Question about Singles/Families for missionaries:
"How do singles deal with loneliness and isolation overseas?"
In a new place, it's an easy trap to think that you are the only one who doesn't fit in, that everyone else is already set in a group, and that there is no room for you. Those are lies. God has gone before you to provide people to love you and to care for you as you care for others. Continue seeking his face first, and then look for those women (if you are female) who may be used of God to care for you.
I strongly recommend against finding men for this role, even "father-figure" type men. A more seasoned missionary once cautioned me, "No matter what the man calls you, sister, daughter, or friend, he still sees you as a woman."
The challenge of building such deep relationships with other missionaries or nationals is that, at some point, your paths will part... and the separation will be painful.

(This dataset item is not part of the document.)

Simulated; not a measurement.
{"material": "amorphous Hf₈₃Ta₁₂Si₅ oxide", "family": "amorphous high-κ oxides", "design": {"base": "Hf", "second": "Ta", "second_percent": 12, "third": "Si", "third_percent": 5, "fourth": null, "fourth_percent": 0, "nitrogen": 0}, "nominal_atomic_percent": {"Hf": 27.12, "O": 67.32, "Si": 1.63, "Ta": 3.92}, "method": "One cell of this glass, which learned potentials quenched from the melt and DFT then relaxed. One cell's values scatter about the glass's. Springs kept the hot anions from pairing. So fast a quench leaves more disorder than a real glass has, and the composition may really crystallise or unmix. VASP then calculated the cells in r²SCAN+rVV10 at one k-point, without spin. A cell counts as relaxed if no force is over 0.15 eV/Å. A learned potential proposes how the ions follow a strain or a field, and directions in which it slides are pinned. That can leave one cell's modulus a fifth too high. The moduli are Voigt's averages, an upper bound. Neighbours are counted within 1.32 times the cation's usual distance to its three nearest anions, and their means are over the cations. The mean bond length averages each kind of bond's median. The formation energy is from the elements' crystals and molecules, whose runs had their own cutoff and k-meshes, with no correction. The electrons' responses are plain r²SCAN's. The spectrum is of independent electrons on a finer mesh, with the empty bands raised by HSE06's shift. Tauc's line is fitted where α is 30,000 to 200,000 per cm, and no gap is given where it ends well below the cells' lowest transitions. The index is at 633 nm, from ε∞ in a finite field, with that spectrum's dispersion.", "check_against_measurements": {"summary": "Against measurements on dense films and bulk glasses of oxides and oxynitrides, this method's mean error, and its root-mean-square error in a change, were: density 1% low and 5% (45 cases); Young's modulus 18% low and 21% (29 cases); index 1% high and 3% (34 cases); dielectric constant κ 3% low and 37% (76 cases); Tauc gap 13% low and 23% (31 cases, and 1 with no value). Over amorphous materials of all sorts, they were 1% high and 2% for 50 bond lengths, and 1% high and 13% for 53 coordination numbers. No formation energy or thermal conductivity was compared.", "properties": {"density": {"bar": "met", "least_change_taken_as_resolved": "12%"}, "Young's modulus": {"bar": "missed, with an error in a change of 21% (23% among films), against a bar of 11% and 64% for predicting no change", "least_change_taken_as_resolved": "26%"}, "refractive index": {"bar": "missed, with an error in a change of 4.1% among films, against a bar of 3.5% and 19% for predicting no change", "least_change_taken_as_resolved": "7%"}, "dielectric constant κ": {"bar": "missed, with an error in a change of 37% (45% among films), against a bar of 15% and 90% for predicting no change", "least_change_taken_as_resolved": "57%"}, "Tauc gap": {"bar": "missed, with an error in a change of 23%, against a bar of 9% and 39% for predicting no change", "least_change_taken_as_resolved": "26%"}, "mean bond length": {"bar": "missed, with an error in a change of 2.7% among films, against a bar of 2% and 22% for predicting no change", "least_change_taken_as_resolved": "4%"}, "mean coordination number": {"bar": "missed, with an error in a change of 13% (15% among films), against a bar of 10% and 69% for predicting no change", "least_change_taken_as_resolved": "17%"}}}, "atoms_in_the_cell": {"Hf": 27, "O": 68, "Si": 2, "Ta": 4}, "density_g_per_cm3": 9.241, "youngs_modulus_gpa": 154.259, "mean_coordination": 6.485, "mean_bond_length_angstrom": 2.091, "formation_energy_ev_per_atom": -3.606, "bulk_modulus_gpa": 131.133, "shear_modulus_gpa": 59.151, "failures": [], "structure_from_the_learned_potential": {"cubic_cell_side_angstrom": 10.655, "positions_angstrom": {"Hf": [[0.226, 3.993, 2.766], [7.167, 10.338, 4.957], [7.344, 9.744, 0.565], [7.159, 3.483, 6.8], [6.245, 6.607, 5.317], [2.366, 10.604, 0.897], [6.282, 6.749, 1.263], [1.729, 7.152, 6.891], [2.098, 2.322, 8.298], [10.01, 1.925, 0.444], [0.232, 10.112, 8.809], [5.099, 1.144, 9.865], [9.691, 9.78, 2.798], [9.171, 7.059, 10.451], [4.955, 1.724, 2.273], [8.164, 2.629, 3.887], [8.929, 7.839, 7.111], [4.408, 8.902, 3.023], [3.3, 8.243, 9.777], [4.0, 1.756, 5.291], [1.526, 7.47, 2.354], [4.435, 4.683, 10.441], [7.391, 3.814, 0.857], [1.365, 5.114, 10.219], [4.058, 4.742, 6.603], [3.673, 5.043, 3.072], [1.612, 10.043, 5.852]], "O": [[9.073, 3.057, 2.083], [5.224, 3.019, 6.217], [5.928, 8.721, 1.799], [0.247, 8.851, 7.077], [1.522, 9.307, 10.048], [3.84, 1.435, 8.434], [3.034, 8.495, 1.274], [2.869, 5.314, 0.993], [5.575, 2.971, 0.165], [4.818, 5.222, 4.733], [2.868, 8.864, 7.613], [3.656, 10.397, 5.808], [3.792, 2.963, 3.526], [8.161, 5.808, 1.342], [1.179, 0.658, 7.439], [3.552, 7.107, 3.201], [5.051, 8.344, 8.626], [6.564, 5.245, 10.12], [6.74, 6.697, 3.315], [0.767, 3.981, 8.346], [10.437, 7.782, 3.447], [0.93, 9.493, 2.071], [6.152, 0.557, 1.112], [7.126, 7.814, 10.318], [9.56, 5.241, 3.475], [3.588, 1.634, 0.759], [5.606, 0.913, 4.165], [6.655, 2.885, 2.559], [6.716, 7.865, 7.009], [2.825, 3.009, 6.573], [7.493, 4.112, 4.959], [2.02, 1.268, 4.761], [1.923, 8.236, 5.129], [10.456, 6.273, 7.175], [4.396, 7.11, 6.336], [0.998, 1.157, 10.104], [6.664, 2.105, 8.36], [0.512, 3.693, 0.793], [10.389, 2.685, 4.349], [9.272, 0.735, 8.831], [0.717, 1.517, 2.34], [9.493, 8.625, 9.226], [6.334, 5.374, 7.016], [8.441, 9.811, 6.628], [3.975, 10.111, 10.273], [8.154, 6.583, 8.52], [8.93, 4.02, 7.486], [4.542, 5.404, 8.51], [0.047, 10.584, 4.494], [6.758, 10.409, 9.393], [1.635, 5.322, 3.211], [7.807, 1.598, 6.004], [8.213, 8.896, 3.959], [3.597, 0.006, 2.675], [9.105, 0.124, 1.0], [8.534, 2.875, 10.274], [8.707, 8.277, 1.577], [10.014, 5.42, 9.609], [8.333, 0.641, 3.55], [4.74, 6.85, 10.499], [5.274, 5.042, 1.764], [5.581, 8.764, 4.792], [2.846, 3.744, 9.626], [2.309, 5.487, 6.153], [6.004, 10.45, 6.828], [0.447, 6.722, 0.826], [8.391, 6.817, 5.338], [2.07, 6.693, 8.993]], "Si": [[10.111, 4.893, 8.036], [0.637, 1.371, 3.966]], "Ta": [[8.725, 6.909, 3.39], [4.707, 8.961, 6.768], [7.659, 0.565, 7.86], [6.168, 6.676, 8.685]]}}, "structure_relaxed_by_dft": {"cubic_cell_side_angstrom": 10.631, "positions_angstrom": {"Hf": [[0.246, 3.955, 2.748], [7.167, 10.31, 4.942], [7.317, 9.722, 0.564], [7.129, 3.482, 6.783], [6.233, 6.577, 5.311], [2.352, 10.597, 0.889], [6.256, 6.741, 1.281], [1.729, 7.135, 6.868], [2.086, 2.304, 8.274], [9.969, 1.926, 0.411], [0.229, 10.086, 8.786], [5.094, 1.151, 9.83], [9.665, 9.752, 2.785], [9.161, 7.038, 10.439], [4.942, 1.73, 2.261], [8.149, 2.631, 3.887], [8.907, 7.818, 7.116], [4.385, 8.908, 3.041], [3.29, 8.231, 9.77], [3.986, 1.751, 5.286], [1.535, 7.444, 2.367], [4.421, 4.669, 10.421], [7.378, 3.817, 0.868], [1.364, 5.099, 10.184], [4.036, 4.738, 6.603], [3.671, 5.03, 3.075], [1.608, 10.015, 5.827]], "O": [[9.055, 3.046, 2.063], [5.202, 3.02, 6.216], [5.904, 8.716, 1.817], [0.256, 8.822, 7.05], [1.514, 9.282, 10.03], [3.83, 1.403, 8.386], [3.03, 8.487, 1.285], [2.863, 5.3, 0.988], [5.571, 2.969, 0.156], [4.799, 5.21, 4.735], [2.857, 8.861, 7.58], [3.657, 10.351, 5.75], [3.785, 2.958, 3.532], [8.149, 5.799, 1.339], [1.168, 0.65, 7.411], [3.588, 7.085, 3.178], [5.032, 8.329, 8.612], [6.542, 5.25, 10.119], [6.731, 6.678, 3.317], [0.764, 3.962, 8.327], [10.414, 7.753, 3.419], [0.939, 9.483, 2.083], [6.135, 0.565, 1.097], [7.098, 7.797, 10.298], [9.544, 5.191, 3.476], [3.583, 1.655, 0.735], [5.602, 0.894, 4.149], [6.641, 2.878, 2.557], [6.702, 7.847, 7.005], [2.805, 2.998, 6.551], [7.442, 4.124, 4.939], [2.017, 1.26, 4.754], [1.927, 8.211, 5.074], [10.431, 6.263, 7.158], [4.377, 7.082, 6.334], [1.005, 1.147, 10.076], [6.638, 2.108, 8.342], [0.507, 3.678, 0.768], [10.351, 2.674, 4.356], [9.259, 0.747, 8.846], [0.724, 1.546, 2.342], [9.469, 8.601, 9.196], [6.319, 5.367, 7.02], [8.435, 9.799, 6.63], [3.964, 10.1, 10.25], [8.142, 6.553, 8.515], [8.912, 3.997, 7.45], [4.528, 5.403, 8.501], [0.039, 10.551, 4.481], [6.75, 10.379, 9.366], [1.63, 5.32, 3.187], [7.794, 1.601, 5.985], [8.211, 8.866, 3.975], [3.587, 0.037, 2.653], [9.083, 0.126, 0.997], [8.504, 2.899, 10.226], [8.667, 8.261, 1.574], [9.999, 5.411, 9.582], [8.324, 0.64, 3.534], [4.721, 6.838, 10.493], [5.268, 5.019, 1.767], [5.586, 8.73, 4.793], [2.846, 3.728, 9.588], [2.283, 5.457, 6.131], [5.995, 10.434, 6.816], [0.452, 6.72, 0.816], [8.379, 6.783, 5.342], [2.074, 6.681, 8.956]], "Si": [[10.084, 4.878, 8.01], [0.629, 1.366, 3.969]], "Ta": [[8.715, 6.866, 3.407], [4.707, 8.942, 6.747], [7.65, 0.57, 7.843], [6.152, 6.668, 8.691]]}}, "run_times": ["melt and quench on the learned potential PET-MAD-S 1.6 (with VASP's single points, to correct its pressure), 6 runs (98 to 101 atoms): 3,512 to 8,797 s each on 4 vCPUs (AMD EPYC, Intel Xeon).", "r²SCAN+rVV10 relaxation in VASP, 6 runs (98 to 101 atoms): 225 to 745 s each on 16 vCPUs (AMD EPYC, Intel Xeon).", "r²SCAN response to a field in VASP, 4 runs (98 to 101 atoms): 1,013 to 1,653 s each on 16 vCPUs (AMD EPYC, Intel Xeon).", "r²SCAN+rVV10 force constants in VASP, 4 runs (98 to 101 atoms): 593 to 1,006 s each on 16 vCPUs (AMD EPYC, Intel Xeon).", "r²SCAN+rVV10 elastic constants in VASP, 6 runs (98 to 101 atoms): 734 to 1,589 s each on 16 vCPUs (AMD EPYC, Intel Xeon).", "HSE06 levels in VASP, 4 runs (98 to 101 atoms): 159 to 327 s each on 16 vCPUs (AMD EPYC, Intel Xeon).", "r²SCAN optical spectrum in VASP, 4 runs (98 to 101 atoms): 539 to 840 s each on 16 vCPUs (AMD EPYC)."]}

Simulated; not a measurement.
{"material": "GdSi on AlGaSb₂(001)", "family": "semiconductors under one contact", "design": {"semiconductor": "AlGaSb2", "face": "(001)", "contact": "GdSi"}, "name": "GdSi on AlGaSb₂(001)", "semiconductor": "AlGaSb2", "semiconductor_face": "(001)", "contact": "GdSi", "contact_structure": "FeB type", "contact_space_group": "Pnma", "spin": "none, so any magnetic order is left out", "terminating_element": null, "segregated_element": null, "method": "Periodic cells of alternating semiconductor and contact, each with two interfaces and its own orientation of the contact, which takes the strain. The learned potential PET-MAD chose each cell's endings and arrangement. Our DFT code then relaxed all but the semiconductor's middle in r²SCAN (PAW, 480 eV). A barrier joins r²SCAN's Fermi level to the bulk's HSE06 band edges through the electrostatic potential in that middle, with spin–orbit coupling in the valence edge. It and the interface energy are means of the cell's two interfaces. The interface energy is against the bulk semiconductor and the strained contact, whose strain energy is the learned potential's, at the chemical potentials given, which are in the middle of any range that is left free, and against the pure element for any added atoms. That with no reservoir has each cell at the potentials that favour it least, of those that the two crystals allow with the difference between the two mixed elements held as given. A relaxation has settled once its forces are under 0.12 eV/Å and the next step promises under 0.03 eV, or once they are under 0.35 eV/Å and two steps have gained under 0.03 eV.", "check_against_measurements": {"summary": "The calculated electron barriers were compared with 84 published values, for cleanly laid metals and a few silicides on 16 semiconductors, and their difference between two semiconductors under one contact was 0.42 eV off (root mean square), or 0.38 eV without two partly finished cases. Diamond, SiC, GaN and ZnO were then set aside, as their barriers had been 0.6 to 1.2 eV off in separate checks of changing the contact, and on the other eleven it was 0.30 eV off, against 0.58 eV for predicting none, with barriers that were 0.16 eV too low on average, and nearly 0.4 eV on ZnS, ZnTe and CdTe. The difference between two contacts on one III–V crystal was worse than predicting none, and so was that between two nitrides or other such compounds on Si or Ge. On Ge, counting a later comparison, six of the seven contacts that were calculated under 0.35 eV measure 0.49 to 0.60. The ordered alloys, InAs, GaSb, AlSb, AlP, BP, BAs, BeTe, CdSe, the polar faces of CdS, compound contacts on any of these but Si and Ge, hole barriers, interface energies and the effect of changing the face are unchecked.", "properties": {"electron barrier": {"bar": "missed, with an error in a change of 0.42 eV, against a bar of 0.40 and 1.50 for predicting no change, once two partly finished cases are counted", "least_change_taken_as_resolved": "0.45 eV"}}, "failed": {"a barrier's change between two contacts on one III–V crystal": "an error in a change of 0.22 eV, against a bar of 0.40 and 0.17 for predicting no change", "a barrier's change between two nitrides or other such compounds on Si or Ge": "an error in a change of 0.36 eV, against a bar of 0.40 and 0.26 for predicting no change"}}, "known_limit": "Where our DFT code holds a lanthanide's 4f shell in the core, it uses pslibrary's PAW files with an added f projector. That projector was set by agreement with VASP, so a repeat in VASP isn't wholly independent.", "notes": ["the 4f electrons of Gd are held in the core, as for a trivalent atom", "every interface is clean and at 0 K; the search lets the outer 3 to 4 Å of each crystal mix, which for a reactive metal can take up most or all of the contact, as that may be only 11 Å thick", "the search is short and can miss the lowest arrangement, and the barriers have no image lowering or band bending", "the k-mesh is shifted to leave out the zone's centre, so states at a band's very edge aren't sampled; a negative barrier means that the Fermi level lies in the band, and its size is rough", "VASP supplied the band edges' small steps from the k-mesh to the true extrema, and the spin–orbit shift", "the learned potential was given Y in place of Gd", "the two mixed elements' chemical potentials differ as the energies of formation of AlSb and GaSb do, or as nearly as the contact allows", "AlGaSb₂ is an ordered crystal, which stands for the alloy with equal parts", "a parent compound's calculated gap is 0.2 to 0.4 eV too narrow, so this crystal's is probably narrower than the real alloy's"], "caution": "Some of these results are doubtful; see the notes after them.", "electron_barrier_eV": 0.48, "hole_barrier_eV": 0.37, "hse06_band_gap_eV": 0.85, "interface_energy_J_per_m2": 0.14, "interface_energy_with_no_reservoir_J_per_m2": 1.02, "values_are": "means over the cells", "cells_without_a_result": 0, "barrier_standard_error_eV": 0.14, "barrier_standard_error_is": "from the 0.14 eV by which such a contact's cells usually scatter", "chemical_potentials_against_the_elements_eV": {"Al": -0.3, "Ga": -0.23, "Sb": -0.23, "Gd": -0.91, "Si": -0.91}, "cells": [{"contact_face": "(100)", "contact_strains_percent": [1.6, 1.0], "area_angstrom2": 114.0, "formula": "Al24Ga24Gd42Sb55Si30", "electron_barrier_eV": 0.48, "hole_barrier_eV": 0.37, "interface_energy_J_per_m2": 0.14, "rough_electron_barriers_at_the_semiconductors_upper_and_lower_faces_from_the_field_in_its_middle_eV": [0.53, 0.43], "k_mesh": [4, 2, 1], "largest_force_eV_per_angstrom": 0.051, "relaxation_settled": true, "thickest_mixed_layer_angstrom": 2.9, "contact_atoms": 72, "contact_atoms_over_3.6_angstrom_from_the_semiconductors": 50, "structure_from_the_learned_potential": {"lattice_angstrom": [[4.358, 8.716, 0.0], [-8.716, 8.716, 0.0], [-5.309, 0.485, 40.954]], "species": ["Si", "Si", "Si", "Si", "Si", "Si", "Si", "Si", "Si", "Si", "Gd", "Gd", "Gd", "Gd", "Gd", "Gd", "Gd", "Gd", "Gd", "Gd", "Sb", "Sb", "Sb", "Sb", "Sb", "Sb", "Al", "Sb", "Al", "Al", "Al", "Al", "Gd", "Al", "Sb", "Sb", "Sb", "Sb", "Sb", "Sb", "Ga", "Ga", "Ga", "Ga", "Ga", "Ga", "Sb", "Sb", "Sb", "Sb", "Sb", "Sb", "Al", "Al", "Al", "Al", "Al", "Al", "Sb", "Sb", "Sb", "Sb", "Sb", "Sb", "Ga", "Ga", "Ga", "Ga", "Ga", "Ga", "Sb", "Sb", "Sb", "Sb", "Sb", "Sb", "Al", "Al", "Al", "Al", "Al", "Al", "Sb", "Sb", "Sb", "Sb", "Sb", "Sb", "Ga", "Ga", "Ga", "Ga", "Ga", "Ga", "Sb", "Sb", "Sb", "Sb", "Sb", "Sb", "Al", "Al", "Al", "Al", "Al", "Al", "Sb", "Sb", "Sb", "Sb", "Sb", "Sb", "Gd", "Ga", "Ga", "Ga", "Ga", "Ga", "Ga", "Sb", "Sb", "Sb", "Sb", "Sb", "Sb", "Gd", "Gd", "Gd", "Gd", "Gd", "Gd", "Gd", "Gd", "Gd", "Gd", "Si", "Si", "Si", "Si", "Si", "Si", "Si", "Si", "Si", "Si", "Gd", "Gd", "Gd", "Gd", "Gd", "Gd", "Gd", "Gd", "Gd", "Gd", "Si", "Si", "Si", "Si", "Si", "Si", "Si", "Si", "Si", "Si", "Gd", "Gd", "Gd", "Gd", "Gd", "Gd", "Gd", "Gd", "Gd", "Gd"], "cartesian_positions_angstrom": [[-5.488, 13.9, -16.921], [-0.243, 3.408, -16.916], [-6.338, 6.972, -16.898], [0.59, 10.422, -16.827], [-2.831, 8.753, -16.818], [-3.953, 6.499, -16.333], [-0.413, 8.24, -16.268], [-3.046, 13.491, -16.252], [-6.62, 11.692, -16.25], [3.04, 9.966, -16.222], [-2.632, 3.947, -15.384], [0.764, 5.65, -15.377], [-4.415, 16.127, -15.331], [-5.307, 9.178, -15.203], [-1.744, 10.909, -14.975], [-2.215, 7.314, -14.214], [-4.911, 12.709, -14.153], [-5.701, 5.817, -14.082], [1.307, 9.128, -13.977], [0.34, 2.277, -13.942], [2.453, 6.436, -12.987], [-7.461, 8.311, -12.757], [-0.837, 4.904, -12.73], [1.074, 11.932, -12.578], [-4.413, 8.132, -12.318], [-1.133, 9.176, -12.123], [-5.697, 10.524, -12.144], [-2.788, 12.818, -12.049], [-1.994, 6.767, -10.95],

But again, the pain of losing close relationships is worth the joy and security you will have experienced while you were together.
As for isolation, if you are the type of person who needs close relationships and regular social interaction, do not chose to go to a place where you will live isolated from people with whom you can build friendships. It takes a special type of personality to thrive and remain healthy in a lonesome environment.
Not every couple is looking to expand their family, but if you can be available and flexible, there will be families who love having another adult to talk to. The single gains a home to drop in with and someone to confide in, but also needs to be willing to pitch in and help make the family work like any other family member. Maybe rather than confidantes over a cup of tea you will bond in prayer and conversation while shopping, cooking, or doing laundry together.
Our children loved having "aunties" to replace far-away extended family members. Three of my five closest missionary girlfriends overseas were singles. A single can consider same gender friendships with members of married families as one coping mechanism that's a win-win solution.
Loneliness can be very hard, but your relationship with God will be what sustains you. I pray frequently to develop friendship relationships and that God would bless me with a wife and children. But my rest is in him.
One thing I would suggest is that you don't separate nationals and fellow expatriates. If you go to work among locals and then, whenever you need refreshment, go back to fellow foreigners, you will not be able to bond with the nationals. I believe it will be a hindrance on your ministry long term. Seek friendship from the local believers.